For Murray, the essential element is class, and the reason we have been drawn to the racial analysis is that nobody, including the Census Bureau, looks at the data in terms of class.

Well, almost nobody. Ohio does, and it is to that state that Murray turned for his latest analysis.

His findings are illuminating. Consider the contrast between affluent Shaker Heights (where the median white family income is $30,000, and half the white adults are college educated) and economically depressed Portsmouth (where whites have a median income of $14,700 and a one-in-10 college-attendance rate).

The illegitimacy rate in Shaker Heights is 1 percent of all live births; in Portsmouth it is 25 percent. (When Moynihan wrote his report, the rate for blacks was about 20 percent.)

These numbers, which he says are typical of communities across the state, tend to shoot down the two major explanations of what has caused the illegitimacy problem: the special, race-impacted circumstances of blacks and what Murray calls the "Farrah Fawcett Hypothesis."

The first flies in the face of the data on Portsmouth whites.

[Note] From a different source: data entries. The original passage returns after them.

Computed values

Task: estimate the DFT (r2SCAN) result for ZnMgSe2 in Pmn21.
Answer: ε∞ (r2SCAN) 5.20

Q: What does DFT (r2SCAN) give for InTe (indium monotelluride) in R3m?
A: The ε∞ (r2SCAN) is 9.16.

Q: What does DFT (r2SCAN) give for Mg3Hg2Se5 in C2?
A: The ε∞ (r2SCAN) is 5.94.

Task: estimate the DFT (r2SCAN) result for InZn3CuS5 in C2221.
Answer: ε∞ (r2SCAN) 6.28

Task: estimate the DFT (r2SCAN) result for As4S5 (tetraarsenic pentasulfide) in P21.
Answer: ε∞ (r2SCAN) 5.90

Q: What does DFT (r2SCAN) give for ZrOTe in P4/nmm?
A: The ε∞ (r2SCAN) is 9.94.

Task: estimate the DFT (r2SCAN) result for AlTaO4 in Pbcn.
Answer: ε∞ (r2SCAN) 4.49

Q: What does DFT (r2SCAN) give for ZrY2O5 in Cmcm?
A: The ε∞ (r2SCAN) is 3.64.

Q: What does DFT (r2SCAN) give for BaGe4O9 (barium tetragermanate) in P321?
A: The ε∞ (r2SCAN) is 3.22.

Task: estimate the DFT (r2SCAN) result for Sr2CaUO6 in P21/c.
Answer: ε∞ (r2SCAN) 3.79

Task: estimate the DFT (r2SCAN) result for MgZrB2O6 in R-3.
Answer: ε∞ (r2SCAN) 3.39

Task: estimate the DFT (r2SCAN) result for Na3TeF in Pm-3m.
Answer: ε∞ (r2SCAN) 3.70

Q: What does DFT (r2SCAN) give for Al2CuAsSe2 in I-4m2?
A: The ε∞ (r2SCAN) is 7.35.

Task: estimate the DFT (r2SCAN) result for Bi3AsTe6 in R3m.
Answer: ε∞ (r2SCAN) 24.26

Q: What does DFT (r2SCAN) give for AlGaN2 in Pna21?
A: The ε∞ (r2SCAN) is 4.75.
Experimentally, Al0.5Ga0.5N (alloy, P63mc) has an electronic permittivity of 4.4 (film, in the basal plane, infrared ellipsometry).

Q: What does DFT (r2SCAN) give for ScGaO3 in Pnma?
A: The ε∞ (r2SCAN) is 4.50.

Q: What does DFT (r2SCAN) give for CaHfAs2O8 in C2/m?
A: The ε∞ (r2SCAN) is 3.18.

Q: What does DFT (r2SCAN) give for Au2O3 (gold(III) oxide) in Fdd2?
A: The ε∞ (r2SCAN) is 7.95.

Q: What does DFT (r2SCAN) give for Ca2MgSi2O7 in P-421m?
A: The ε∞ (r2SCAN) is 2.75.

Task: estimate the DFT (r2SCAN) result for CuAlBr4 (copper(I) tetrabromoaluminate) in P-42c.
Answer: ε∞ (r2SCAN) 3.50

Q: What does DFT (r2SCAN) give for GaInP2S8 in P222?
A: The ε∞ (r2SCAN) is 4.05.

Q: What does DFT (r2SCAN) give for YSbO4 in P-1?
A: The ε∞ (r2SCAN) is 4.02.

Task: estimate the DFT (r2SCAN) result for Lu2Ba2O5 in Ima2.
Answer: ε∞ (r2SCAN) 3.79

Task: estimate the DFT (r2SCAN) result for Pt2AgSe3 in P-3m1.
Answer: ε∞ (r2SCAN) 26.54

Calculated properties

Ca2RhNbO6 [P21/c], gap: HSE06, wavelength: 589, thickness: 500 | r²SCAN with independent particles and HSE06's gap | electronic permittivity by independent particles 6.25
Cs2 Mn1 O4 [Pnma] | r²SCAN+U (remark: the magnetic order is undecided) | largest atomic moment 0.82 μB | magnetisation 0.08 T | lead of parallel spins over the best other order 0.0 meV per magnetic atom
CsPaSe3 [Pm-3m] | r²SCAN | energy of formation -1.7 eV per atom
F4 Li1 Ti1 [I4_1/a] | r²SCAN | largest atomic moment 0.77 μB | magnetisation 0.20 T | lead of parallel spins over the best other order 2 meV per magnetic atom
B40 Be7 C1 [P1] | r²SCAN | energy of formation -0.1 eV per atom
Cl15 Fe2 Se2 [P-1] | r²SCAN+rVV10 | largest atomic moment 3.71 μB | magnetisation 0.02 T
Li2 O6 Te1 Zr1 [R3] | r²SCAN | volume 11 Å³ per atom [experimental value: volume = 10.69 Å³/atom (diffraction)]
anti-Ruddlesden-Popper Ca4P2O | HSE06 | computed band gap 2.0 eV
Li1 Po1 Tl1 [Pnma] | HSE06 | computed band gap 1.0 eV
Co4 Fe3 O8 Zn1 [R-3m] | r²SCAN | energy of formation -1.2 eV per atom
MnTaO3F [Pc] | r²SCAN+U | net moment 0.0 μB per atom
Fe1 Hf2 Mn1 [P4/mmm] | r²SCAN with spin-orbit coupling, self-consistent | self-consistent anisotropy constant K in r2SCAN 2.99 MJ/m³ | self-consistent anisotropy energy per magnetic atom in r2SCAN 0.610 meV
Ce2 Ir1 Os3 [P6_3/mmc] | PBE | shear modulus 31.9 GPa | Young's modulus 91 GPa
As1 Rh1 Sc1 [P-62m] | r²SCAN | volume 16 Å³ per atom
Sr1 Te2 Th1 [P6_3/mmc] | HSEsol | volume 32 Å³ per atom
Co2 H6 Sr1 [P-31m], double counting: fixed, kelvin: 600 | PBEsol+DMFT at 600 K with a fixed double counting, paramagnetic | paramagnet's gap by DMFT 0.0 eV | mass enhancement by DMFT 1.9 | electronic heat capacity coefficient γ by DMFT, per formula unit 42.5 mJ/(mol K²) | paramagnet's largest lasting local moment along one axis by DMFT 0.6 μB | largest instantaneous local moment along one axis by DMFT 1.46 μB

And what of the second?

"Movie stars like Farrah Fawcett and Jessica Lange have children without husbands, and no one minds. It is socially acceptable in a way that it wasn't 30 years ago: ergo, more illegitimate births." Right?

Wrong. Look at Shaker Heights.

Murray cautions that he is talking about family structure, not morality. "Perhaps affluent communities in Ohio have as much promiscuity and divorce as anyone (I did not investigate that question), but they do not have much problem with single-parent families, and they generally have a negligible problem with illegitimacy."

In short, the Ohio data call attention to a phenomenon that had been obscured by the absence of data on socioeconomics and illegitimacy: that there is a white underclass as surely as there is a black underclass; that there are striking similarities between them; that class, not race, is the more reasonable explanation.

Murray does not offer a solution to the problem, only a view that both races are divided into two groups: those who can cope and those who can't.

"Some poor people work hard, support their families, educate their children, and somehow get along even when times are bad. Other poor people are chronically unemployed, unable to care for their children or oversee their development and perpetually in need of someone to rescue them from disaster."

Since whites don't have the built-in excuses routinely used to explain black illegitimacy, "straighter thinking" becomes possible. In other words, if an effective approach can be devised for dealing with the white underclass, "we will begin to come up with better solutions for everyone."